The New England Annual Conference is an Annual Conference (a regional episcopal area, similar to a diocese) of the United Methodist Church. This conference serves the congregations in Maine, New Hampshire, Massachusetts, Rhode Island, eastern Connecticut, and all of Vermont. The conference's administrative offices and the office of the bishop are located in Lawrence, Massachusetts. It is part of the Northeastern Jurisdictional Conference. The bishop is the Reverend Sudarshana Devadhar (Boston Area).

(SOURCE- The Wesley Center) Asbury traversed New England each of these years down to the last before that of his death. He always approached it with peculiar feelings; with mingled repugnance and hopefulness. He seemed there as in a foreign land, while all the rest of the nation was his familiar domain. Everywhere else he was welcomed by enthusiastic throngs; there he was repelled, and pursued his solitary journeys comparatively a stranger, finding refuge in families which were proscribed as heretical by public opinion, and in "meetings" which were impeached as fanatical "conventicles." Yet he believed that Methodism would "radiate" over these elder communities. "I feel," he writes, "as if God will work in these states and give us a great harvest; a glorious work of God will be wrought here. Surely we shall rise in New England in the next generation." He lived to see the verification of his prediction.

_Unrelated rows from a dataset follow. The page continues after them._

In-Ga-Zn oxide (amorphous, 3:1:1 metal atomic ratio), Ga atom (neighbours O at 1.87, 1.91 and 1.96 Å; nearest metal Ga at 2.89 Å; 1.64 Å from the defect) with the most spin in its sphere at an O vacancy holding one H (charge 0; as H on metal; the missing O was bonded to 3 In and 1 Ga; nearest metals Ga at 1.6 Å, In at 2.3 Å, In at 2.5 Å, In at 3.6 Å and Ga at 3.8 Å) / HSE06 on r2SCAN geometries (remark: a learned potential made the glass; it may ionize in a larger cell; this form is never the stable one in HSE06) / s-channel spin population in the atom's projector augmented-wave sphere: 0.184 electrons / p-orbital spin population in the atom's PAW sphere: 0.089 electrons / l = 2 spin population in the atom's PAW augmentation sphere: 0.010 electrons
a-InGaZnO4 at a low density of 4.75 g/cm³, Zn atom (neighbours O at 1.87, 1.95 and 1.97 Å; nearest metal In at 2.98 Å; 2.03 Å from the defect) at an O vacancy (charge +1; the missing O was bonded to 1 In, 1 Ga and 1 Zn; nearest metals In at 1.8 Å, Zn at 2.0 Å, Ga at 2.8 Å, In at 3.6 Å and Zn at 4.0 Å) / HSE06 on r2SCAN geometries (remark: a learned potential made the glass; this form is never the stable one in HSE06) / s-channel spin population in the atom's projector augmented-wave sphere: 0.009 electrons / p-orbital spin population in the atom's PAW sphere: 0.025 electrons / l = 2 spin population in the atom's PAW augmentation sphere: 0.012 electrons
In-Ga-Zn oxide (amorphous, 1:3:2 metal atomic ratio), In atom (neighbours O at 2.11, 2.18, 2.18, 2.22, 2.23 and 2.26 Å; nearest metal Ga at 3.06 Å; 4.13 Å from the defect) at interstitial H (charge 0; as H on metal; nearest metals Zn at 1.7 Å, Zn at 1.9 Å, Zn at 2.7 Å, In at 2.8 Å and Zn at 2.8 Å) / LAK on r2SCAN geometries (remark: a learned potential made the glass; this form is never the stable one in HSE06) / s-channel spin population in the atom's projector augmented-wave sphere: -0.001 electrons / p-orbital spin population in the atom's PAW sphere: 0.000 electrons / l = 2 spin population in the atom's PAW augmentation sphere: 0.001 electrons
indium gallium oxide (amorphous, 1 In per 5 Ga), In atom (neighbours O at 2.09, 2.11, 2.17, 2.18 and 2.24 Å; nearest metal Ga at 3.10 Å; 2.15 Å from the defect) at an O vacancy (charge +1; the missing O was bonded to 1 In and 2 Ga; nearest metals Ga at 1.8 Å, Ga at 2.0 Å, In at 2.1 Å, Ga at 3.6 Å and Ga at 3.6 Å) / HSE06 on r2SCAN geometries (remark: a learned potential made the glass; this form is never the stable one in HSE06) / s-channel spin population in the atom's projector augmented-wave sphere: 0.020 electrons / p-orbital spin population in the atom's PAW sphere: 0.016 electrons / l = 2 spin population in the atom's PAW augmentation sphere: 0.008 electrons
gallium zinc oxide (amorphous, 1 Ga per 1 Zn), Ga atom (neighbours O at 1.80, 1.84, 1.84 and 1.85 Å; nearest metal Zn at 2.79 Å; 3.42 Å from the defect) at an O vacancy holding one H (charge 0; as H on metal; the missing O was bonded to 1 Ga and 3 Zn; nearest metals Zn at 1.7 Å, Zn at 2.0 Å, Ga at 2.2 Å, Zn at 2.7 Å and Ga at 3.3 Å) / LAK on r2SCAN geometries (remark: a learned potential made the glass; this form is never the stable one in HSE06) / s-channel spin population in the atom's projector augmented-wave sphere: -0.002 electrons / p-orbital spin population in the atom's PAW sphere: -0.004 electrons / l = 2 spin population in the atom's PAW augmentation sphere: -0.001 electrons
In-Ga-Zn oxide (amorphous, 1:4:1 metal atomic ratio), Zn atom (neighbours O at 1.90, 1.96, 1.98, 2.11 and 2.30 Å; nearest metal Ga at 2.70 Å; 5.19 Å from the defect) at an O vacancy (charge +1; the missing O was bonded to 1 In, 1 Ga and 1 Zn; nearest metals Ga at 1.7 Å, In at 2.0 Å, Zn at 2.5 Å, Ga at 3.2 Å and Ga at 3.5 Å) / r2SCAN (remark: a learned potential made the glass; this form is never the stable one in HSE06) / s-channel spin population in the atom's projector augmented-wave sphere: 0.002 electrons / p-orbital spin population in the atom's PAW sphere: 0.002 electrons / l = 2 spin population in the atom's PAW augmentation sphere: 0.003 electrons
indium zinc oxide (amorphous, 1 In per 5 Zn), O atom (neighbours Zn at 1.98 Å (which has 3 O), Zn at 2.01 Å (4 O), In at 2.11 Å (4 O), Zn at 2.14 Å (5 O); 2.71 Å from the defect) at an O vacancy (charge +1; the missing O was bonded to 1 In and 4 Zn; nearest metals Zn at 2.0 Å, Zn at 2.0 Å, Zn at 2.0 Å, In at 2.5 Å and Zn at 2.7 Å) / LAK on r2SCAN geometries (remark: a learned potential made the glass; it may ionize in a larger cell; this form is never the stable one in HSE06) / s-channel spin population in the atom's projector augmented-wave sphere: 0.002 electrons / p-orbital spin population in the atom's PAW sphere: 0.037 electrons
indium gallium oxide (amorphous, 1 In per 2 Ga), O atom (neighbours Ga at 1.94 Å (which has 5 O), Ga at 2.10 Å (6 O), In at 2.25 Å (5 O), In at 2.28 Å (3 O); 2.38 Å from the defect) at an O vacancy holding one H (charge 0; as H on metal; the missing O was bonded to 2 In and 1 Ga; nearest metals Ga at 1.8 Å, In at 2.2 Å, In at 2.3 Å, Ga at 3.0 Å and Ga at 3.4 Å) / r2SCAN (remark: a learned potential made the glass; this form is never the stable one in HSE06) / s-channel spin population in the atom's projector augmented-wave sphere: 0.003 electrons / p-orbital spin population in the atom's PAW sphere: 0.042 electrons
gallium zinc oxide (amorphous, 1 Ga per 5 Zn), Ga atom (neighbours O at 1.83, 1.86, 1.86 and 1.89 Å; nearest metal Zn at 2.91 Å; 5.05 Å from the defect) at an O vacancy (charge +1; the missing O was bonded to 4 Zn; nearest metals Zn at 1.8 Å, Zn at 2.3 Å, Zn at 2.5 Å, Zn at 2.7 Å and Zn at 3.1 Å) / r2SCAN (remark: a learned potential made the glass; it may ionize in a larger cell; this form is never the stable one in HSE06) / s-channel spin population in the atom's projector augmented-wave sphere: 0.005 electrons / p-orbital spin population in the atom's PAW sphere: 0.004 electrons / l = 2 spin population in the atom's PAW augmentation sphere: 0.001 electrons
amorphous In-Ga-Zn oxide (In:Ga:Zn = 1:1:4), Ga atom (neighbours O at 1.82, 1.89, 1.89, 2.04 and 2.09 Å; nearest metal Zn at 2.84 Å; 2.35 Å from the defect) at interstitial H (charge 0; as H on metal; nearest metals Zn at 1.8 Å, Zn at 2.1 Å, Ga at 2.4 Å, Zn at 2.4 Å and Zn at 2.9 Å) / r2SCAN (remark: a learned potential made the glass; this form is never the stable one in HSE06) / s-channel spin population in the atom's projector augmented-wave sphere: -0.003 electrons / p-orbital spin population in the atom's PAW sphere: -0.004 electrons / l = 2 spin population in the atom's PAW augmentation sphere: 0.000 electrons
amorphous In-Ga oxide (In:Ga = 1:1), In atom (neighbours O at 2.01, 2.11, 2.12, 2.20 and 2.57 Å; H at 2.21 Å; nearest metal In at 3.36 Å; 2.21 Å from the defect) at an O vacancy holding two H (charge +1; as H2; the missing O was bonded to 3 Ga; nearest metals Ga at 1.8 Å, Ga at 2.2 Å, Ga at 2.3 Å, Ga at 3.3 Å and In at 3.4 Å) / r2SCAN (remark: a learned potential made the glass; it may ionize in a larger cell; this form is never the stable one in HSE06) / s-channel spin population in the atom's projector augmented-wave sphere: 0.041 electrons / p-orbital spin population in the atom's PAW sphere: 0.029 electrons / l = 2 spin population in the atom's PAW augmentation sphere: 0.008 electrons
amorphous In-Ga-Zn oxide (In:Ga:Zn = 2:1:1), Zn atom (neighbours O at 1.89, 1.93, 2.03, 2.13 and 2.34 Å; nearest metal Ga at 2.86 Å; 4.34 Å from the defect) at interstitial H (charge 0; as H on metal; nearest metals Ga at 1.9 Å, Zn at 2.6 Å, Ga at 2.7 Å, Ga at 2.8 Å and In at 2.9 Å) / HSE06 on r2SCAN geometries (remark: a learned potential made the glass; this form is never the stable one in HSE06) / s-channel spin population in the atom's projector augmented-wave sphere: -0.001 electrons / p-orbital spin population in the atom's PAW sphere: 0.000 electrons / l = 2 spin population in the atom's PAW augmentation sphere: 0.003 electrons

To him the religious life of New England presented an example of the rigid Hebrew legalism, strangely combined with the speculative dogmatism of the early Greek Church but unrelieved by the spiritual mysticism of the latter, and nearly destitute of the vital charity and joyousness primitive faith.

Its distinctive theology he detested; it seemed to him to bind, as in iron bands, the souls of the people; depressing, by its tenets of election and reprobation with uncomplaining but profound distress, scrupulous, timid, and therefore often the best consciences; inflating the confidence and Pharisaism of the self-reliant or self-conceited, who assumed their predestination to heaven; enforcing the morality without the gracious consolation of religion; and giving to the recklessly immoral an apology for their lives in their very demoralization, their lack of "effectual grace," of "an effectual call." Devout Augustinian theologians would not indeed admit his logic; such was nevertheless his honest estimate of the New England Church, and he continually returned to the East, directing the best energies of Methodism against its traditional beliefs and ecclesiastical stagnancy.